EXERCISE OBJECTIVE ▸ In the listing below, a line holding "Formation energy (eV/atom)" and a line holding "Density of states at" mark the range. Retype both exactly, with all lines between them.

----- INFORMATION

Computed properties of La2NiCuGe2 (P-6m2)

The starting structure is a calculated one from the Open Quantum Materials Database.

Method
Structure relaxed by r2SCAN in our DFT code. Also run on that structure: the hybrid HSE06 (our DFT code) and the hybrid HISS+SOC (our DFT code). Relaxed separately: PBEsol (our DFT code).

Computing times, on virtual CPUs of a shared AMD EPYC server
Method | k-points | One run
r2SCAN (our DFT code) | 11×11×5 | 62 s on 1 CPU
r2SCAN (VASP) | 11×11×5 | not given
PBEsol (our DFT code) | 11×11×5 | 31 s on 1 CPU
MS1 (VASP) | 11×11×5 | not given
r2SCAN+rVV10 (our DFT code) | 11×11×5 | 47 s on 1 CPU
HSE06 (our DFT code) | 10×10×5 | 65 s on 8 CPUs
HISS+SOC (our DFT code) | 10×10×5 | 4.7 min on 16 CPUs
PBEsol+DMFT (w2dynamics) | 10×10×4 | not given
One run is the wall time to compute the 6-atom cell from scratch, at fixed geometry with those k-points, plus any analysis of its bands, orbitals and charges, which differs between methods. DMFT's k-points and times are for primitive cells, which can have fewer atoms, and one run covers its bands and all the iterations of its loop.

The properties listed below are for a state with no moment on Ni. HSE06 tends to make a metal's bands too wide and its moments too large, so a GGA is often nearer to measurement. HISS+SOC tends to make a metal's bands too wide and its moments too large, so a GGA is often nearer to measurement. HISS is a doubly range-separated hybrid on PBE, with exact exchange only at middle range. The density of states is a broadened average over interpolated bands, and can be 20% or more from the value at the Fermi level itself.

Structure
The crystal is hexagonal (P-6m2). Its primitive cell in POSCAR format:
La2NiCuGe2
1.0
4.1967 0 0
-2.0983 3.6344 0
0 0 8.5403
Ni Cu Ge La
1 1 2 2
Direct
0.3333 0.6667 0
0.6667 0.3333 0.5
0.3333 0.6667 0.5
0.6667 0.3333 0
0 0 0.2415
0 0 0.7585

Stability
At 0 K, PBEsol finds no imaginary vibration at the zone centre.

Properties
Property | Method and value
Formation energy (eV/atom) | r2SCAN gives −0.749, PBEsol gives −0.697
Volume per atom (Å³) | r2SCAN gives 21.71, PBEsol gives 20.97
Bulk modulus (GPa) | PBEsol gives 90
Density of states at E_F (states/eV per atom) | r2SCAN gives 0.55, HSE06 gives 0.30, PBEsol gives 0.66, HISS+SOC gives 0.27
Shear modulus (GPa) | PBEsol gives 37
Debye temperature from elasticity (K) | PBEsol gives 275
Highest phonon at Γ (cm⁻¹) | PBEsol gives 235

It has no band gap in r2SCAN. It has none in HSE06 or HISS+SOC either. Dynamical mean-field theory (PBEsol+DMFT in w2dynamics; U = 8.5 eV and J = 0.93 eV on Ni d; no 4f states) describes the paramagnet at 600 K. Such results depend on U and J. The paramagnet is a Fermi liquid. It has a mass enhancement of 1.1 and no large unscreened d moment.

----------
----- INFORMATION

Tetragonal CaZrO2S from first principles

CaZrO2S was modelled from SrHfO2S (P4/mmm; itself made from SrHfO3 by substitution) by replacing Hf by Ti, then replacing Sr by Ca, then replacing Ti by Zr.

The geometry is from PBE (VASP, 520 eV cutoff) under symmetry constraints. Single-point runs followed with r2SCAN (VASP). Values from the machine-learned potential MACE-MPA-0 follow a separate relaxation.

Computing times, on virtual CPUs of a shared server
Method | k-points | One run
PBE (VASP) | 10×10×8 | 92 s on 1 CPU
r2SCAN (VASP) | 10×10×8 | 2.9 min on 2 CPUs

----------

WRITTEN REPLY ▸
Formation energy (eV/atom) | r2SCAN gives −0.749, PBEsol gives −0.697
Volume per atom (Å³) | r2SCAN gives 21.71, PBEsol gives 20.97
Bulk modulus (GPa) | PBEsol gives 90
Density of states at E_F (states/eV per atom) | r2SCAN gives 0.55, HSE06 gives 0.30, PBEsol gives 0.66, HISS+SOC gives 0.27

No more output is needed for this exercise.